Elshtain, Jean. "St Augustine". Contemporary Political Theory, Vol.3, No.3 (2004): 268-274.
- St. Augustine's The City of God was written in response to contemporary critics who blamed the refusal of the Christian minority to exalt the Emperor as a God for the sack of Rome in 410 by the Visigoths. It critiques Roman notions of political and public life, and then suggests an alternative based on Christianity (268).
- For St. Augustine, the mind can never be entirely know itself, nor can we even entirely control our thoughts. Similarly, the body is not representative of the existence of the mind (269).
- In a precursor the famous declaration by Descartes, St. Augustine maintains that reflection and doubt are the characteristics of humanity are therefore prove our existence (269).
- Observing the quarrelsome nature of infants, St. Augustine writes that rather than being blank slates at the moment of birth, humans are from birth driven desires and unable to effectively express ourselves. As adults, humans retain emotional defects in thought and logic (269).
- St. Augustine notes that humans are constrained epistemologically by our frailty. Humans are correct to hold beliefs based on their personal experiences or the opinions of those that they trust, but this knowledge can never be certain or absolute. True knowledge is only the possession of the divine (270).
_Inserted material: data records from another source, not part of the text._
Calculated properties

At the GLLB-SC level, trigonal Be₂SrAs₂ (P3̄m1) shows a hole effective mass (harmonic mean over directions) of 0.258 mₑ.

At the rev-vdW-DF2 level, rhombohedral NaLaHf₂O₆ (R3) (remark: doubtful) shows a hole effective mass (harmonic mean over directions) of 3.193 mₑ.

At the rSCAN level, trigonal KTlS (P3m1) shows a hole effective mass (harmonic mean over directions) of 1.125 mₑ.

At the DFT (PBEsol) level, tetragonal LiIn₃P₂Se₂ (P4̄m2) shows a hole effective mass (harmonic mean over directions) of 0.240 mₑ, a Voigt–Reuss–Hill shear modulus of 20.49 GPa, a Hill-averaged Young's modulus of 53.49 GPa, an elastic stiffness coefficient c11 of 90.51 GPa and an elastic stiffness coefficient c12 of 21.11 GPa.

At the DFT-LDA level, trigonal Hf₃S₄Se₂ (P3m1) shows a hole effective mass (harmonic mean over directions) of 0.274 mₑ.

At the WC level, CsK2Br3 (P-3m1) shows a hole effective mass (harmonic mean over directions) of 1.384 mₑ.

At the DFT (PBEsol) level, tetragonal Ti₂Rh₂AsP (P4̄m2) shows a hole effective mass (harmonic mean over directions) of 0.595 mₑ, a Voigt–Reuss–Hill shear modulus of 61.99 GPa, a Hill-averaged Young's modulus of 166.9 GPa, an elastic stiffness coefficient c11 of 275.2 GPa and an elastic stiffness coefficient c12 of 113.2 GPa.

At the DFT (r2SCAN) level, Ga2ScAsS3 (Cm) (remark: doubtful) shows a hole effective mass (harmonic mean over directions) of 0.480 mₑ.

According to DFT (PBEsol), LaGaOSe2 (Aem2) has a hole effective mass (harmonic mean over directions) of 0.455 mₑ.

At the DFT-LDA level, CuS2Cl (C2221) shows a hole effective mass (harmonic mean over directions) of 1.058 mₑ and a highest Γ-point phonon frequency of the simulation cell of 641.5 cm⁻¹.

According to PBEsol+D3, NaAuH2 (R-3m) (remark: doubtful) has a hole effective mass (harmonic mean over directions) of 0.374 mₑ.

At the DFT (PBEsol) level, tetragonal NaLiSe (P4₂/mmc) shows a hole effective mass (harmonic mean over directions) of 0.679 mₑ, a Voigt–Reuss–Hill shear modulus of 13.55 GPa, a Hill-averaged Young's modulus of 35.29 GPa, an elastic stiffness coefficient c11 of 53.45 GPa and an elastic stiffness coefficient c12 of 18.21 GPa.

At the r2SCAN+D3(BJ)-ATM level, hexagonal potassium metagallate (KGaO₂) (P6₃/mmc) (remark: doubtful) shows a hole effective mass (harmonic mean over directions) of 1.540 mₑ.

At the DFT (PBEsol) level, tetragonal K₂SCl₄IBr (I4) shows a hole effective mass (harmonic mean over directions) of 1.215 mₑ, a Voigt–Reuss–Hill shear modulus of 5.08 GPa, a Hill-averaged Young's modulus of 13.46 GPa, a highest Γ-point phonon frequency of the simulation cell of 338.1 cm⁻¹, a mixing energy relative to K₂SCl₄Br₂ and K₂SCl₄I₂ in the I4/m structure of 4.542 meV/atom and a Poisson's ratio (Hill) of 0.325.

At the DFT (PBEsol) level, In3GaAl2P6 (P-4m2) shows a hole effective mass (harmonic mean over directions) of 0.222 mₑ, a Voigt–Reuss–Hill shear modulus of 38.75 GPa, a Hill-averaged Young's modulus of 99.37 GPa, an elastic stiffness coefficient c11 of 136.3 GPa and an elastic stiffness coefficient c12 of 33.88 GPa.

At the DFT-LDA level, Ca2TiPbO6 (Fm-3m) shows a hole effective mass (harmonic mean over directions) of 1.127 mₑ.

At the DFT (r2SCAN) level, BTaO4 (F-43m) (remark: doubtful) shows a hole effective mass (harmonic mean over directions) of 1.893 mₑ.

At the DFT (PBEsol) level, tetragonal FrAgHgS₂ (I4̄m2) (remark: doubtful: the gap is so narrow that the bands may be inverted) shows a hole effective mass (harmonic mean over directions) of 0.266 mₑ.

At the r2SCAN+rVV10 level, orthorhombic Al₂GaBAs₄ (Pmm2) shows a hole effective mass (harmonic mean over directions) of 0.208 mₑ.

At the optB86b-vdW level, tetragonal YIn₄P₅ (I4̄m2) shows a hole effective mass (harmonic mean over directions) of 0.368 mₑ.

According to DFT (r2SCAN), monoclinic Li₂Al₂SSe₃ (C2) has a hole effective mass (harmonic mean over directions) of 0.665 mₑ.

At the hybrid DFT (HSE06) level, Cs2Sn2Br4ClI (Amm2) shows a hole effective mass (harmonic mean over directions) of 0.144 mₑ.

At the DFT (r2SCAN) level, monoclinic sodium antimonite (NaSbO₂) (C2/c) shows a hole effective mass (harmonic mean over directions) of 0.942 mₑ.

According to DFT (PBEsol), monoclinic BaSrScNbO₆ (Cm) (remark: doubtful) has a hole effective mass (harmonic mean over directions) of 1.994 mₑ.

At the AM05 level, tetragonal MgAl₂GeN₄ (I4̄2m) (remark: doubtful) shows a hole effective mass (harmonic mean over directions) of 0.700 mₑ.

According to mBJ, orthorhombic Na₂PbI₄ (Cmmm) (remark: doubtful) has a hole effective mass (harmonic mean over directions) of 1.287 mₑ.

According to MS1, tetragonal AgScSnO₄ (I4̄) (remark: doubtful) has a hole effective mass (harmonic mean over directions) of 4.664 mₑ.

According to DFT (PBEsol), tetragonal Cs₆Ag₃AuI₂ (I4mm) has a hole effective mass (harmonic mean over directions) of 0.201 mₑ, a Voigt–Reuss–Hill shear modulus of 6.85 GPa, a Hill-averaged Young's modulus of 17.05 GPa, a highest Γ-point phonon frequency of the simulation cell of 74.74 cm⁻¹, a mixing energy relative to Cs₃Au₂I and Cs₃Ag₂I in the P4/mmm structure of 1.277 meV/atom and a Poisson's ratio (Hill) of 0.244.

At the DFT (PBEsol) level, tetragonal bismuth niobate (BiNbO₄) (I4₁/a) shows a hole effective mass (harmonic mean over directions) of 1.259 mₑ.

At the DFT (r2SCAN) level, rhombohedral B₄PBiSb₂ (R3m) shows a hole effective mass (harmonic mean over directions) of 0.196 mₑ.

At the optB88-vdW level, orthorhombic Mg₂SnZnO₄ (Pmm2) shows a hole effective mass (harmonic mean over directions) of 0.898 mₑ.

At the DFT (r2SCAN) level, monoclinic AgBi₃O₆ (P2/m) (remark: doubtful) shows a hole effective mass (harmonic mean over directions) of 2.785 mₑ.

- Because humans are fundamentally social creatures, babies are born into a social and political context which shapes their behavior and beliefs. Furthermore, these core human desires, including the desire for power and domination, are what create the structures of the political world (270-271).
- Although human desires and natural clannishness cause war and conflict, the basic sociability of humanity underpins the ordinary peace of civic life, which St. Augustine notes has been co-opted to create regulations to regulate and prevent sinfulness (271).
- St. Augustine's primary critique of the Roman definition of public life comes from Cicero's definition of a 'republic', which is characterized by shared interests and goals. St. Augustine argues that so many interests are always at play that no truly common goals exist outside of small communities, meaning that 'republics' do not really exist (271-272).
- The concepts of peace within the City of Man and the City of God are contrasted, with peace in the City of Man only ever being fleeting and transient, because true peace can only come with the eternal City of God. That being said, humans should true to mimic the peace of heaven while on Earth (272).
- "One must rescue Augustine from those who would appropriate him to a reductionistic version of political ‘realism’ that plays down his insistence on the great virtue of hope as it is tethered to a call to enact projects of civic friendship. Politics need not reach for comprehensivity in order for it to count as a good — a limited good but a good nonetheless" (273).